- **READING PASSAGE**:
Category Archives: LXC

LXC in Ubuntu 12.04 LTS

Quite a few people have been asking for a status update of LXC in Ubuntu as of Ubuntu 12.04 LTS. This post is meant as an overview of the work we did over the past 6 months and pointers to more detailed blog posts for some of the new features.

What’s LXC?

LXC is a userspace tool controlling the kernel namespaces and cgroup features to create system or application containers.

To give you an idea:

  • Feels like somewhere between a chroot and a VM
  • Can run a full distro using the “host” kernel
  • Processes running in a container are visible from the outside
  • Doesn’t require any specific hardware, works on all supported architectures

A libvirt driver for LXC exists (libvirt-lxc), however it doesn’t use the “lxc” userspace tool even though it uses the same kernel features.

Making LXC easier

One of the main focus for 12.04 LTS was to make LXC dead easy to use, to achieve this, we’ve been working on a few different fronts fixing known bugs and improving LXC’s default configuration.

Creating a basic container and starting it on Ubuntu 12.04 LTS is now down to:

sudo apt-get install lxc
sudo lxc-create -t ubuntu -n my-container
sudo lxc-start -n my-container

This will default to using the same version and architecture as your machine, additional option are obviously available (–help will list them). Login/Password are ubuntu/ubuntu.

Another thing we worked on to make LXC easier to work with is reducing the number of hacks required to turn a regular system into a container down to zero.
Starting with 12.04, we don’t do any modification to a standard Ubuntu system to get it running in a container.
It’s now even possible to take a raw VM image and have it boot in a container!

- **WORK REQUIRED**: Using the text on LXC in Ubuntu 12.04 LTS, decide whether each statement agrees with it. Reply yes or no for each and quote the exact words that settle it. (a) LXC needs particular hardware in order to work. (b) Processes that run in a container can be seen from outside it. (c) The libvirt driver for LXC makes use of the "lxc" userspace tool.

- **DATA EXTRACT**:

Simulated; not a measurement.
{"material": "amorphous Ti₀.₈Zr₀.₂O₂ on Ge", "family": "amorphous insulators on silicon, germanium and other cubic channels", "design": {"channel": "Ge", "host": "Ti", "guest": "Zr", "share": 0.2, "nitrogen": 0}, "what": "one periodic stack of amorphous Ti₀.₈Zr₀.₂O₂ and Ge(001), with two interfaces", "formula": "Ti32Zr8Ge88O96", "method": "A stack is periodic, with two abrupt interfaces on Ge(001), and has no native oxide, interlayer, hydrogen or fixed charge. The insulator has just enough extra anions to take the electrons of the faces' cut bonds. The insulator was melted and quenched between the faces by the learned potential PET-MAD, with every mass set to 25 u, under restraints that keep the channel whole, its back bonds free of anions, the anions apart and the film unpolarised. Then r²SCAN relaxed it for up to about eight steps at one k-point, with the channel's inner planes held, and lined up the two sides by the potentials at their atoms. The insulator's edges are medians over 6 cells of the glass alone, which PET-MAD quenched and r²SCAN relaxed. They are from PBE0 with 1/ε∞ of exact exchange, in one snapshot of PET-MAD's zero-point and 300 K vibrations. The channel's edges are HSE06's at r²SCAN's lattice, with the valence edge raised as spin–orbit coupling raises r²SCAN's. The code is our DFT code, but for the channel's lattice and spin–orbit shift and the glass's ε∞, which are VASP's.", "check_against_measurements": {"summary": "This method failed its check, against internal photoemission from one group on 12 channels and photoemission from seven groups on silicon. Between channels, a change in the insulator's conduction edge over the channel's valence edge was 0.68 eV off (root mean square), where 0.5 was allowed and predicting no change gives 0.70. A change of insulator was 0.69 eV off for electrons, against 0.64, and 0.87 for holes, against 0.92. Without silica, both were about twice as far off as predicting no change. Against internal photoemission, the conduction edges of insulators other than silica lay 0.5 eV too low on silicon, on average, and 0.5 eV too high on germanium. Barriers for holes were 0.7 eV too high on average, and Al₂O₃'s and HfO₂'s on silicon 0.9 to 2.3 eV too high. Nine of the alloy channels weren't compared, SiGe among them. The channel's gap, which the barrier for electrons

- **EXERCISE SOLUTION**:
(a) No: "Doesn’t require any specific hardware"
(b) Yes: "Processes running in a container are visible from the outside"
(c) No: "it doesn’t use the “lxc” userspace tool"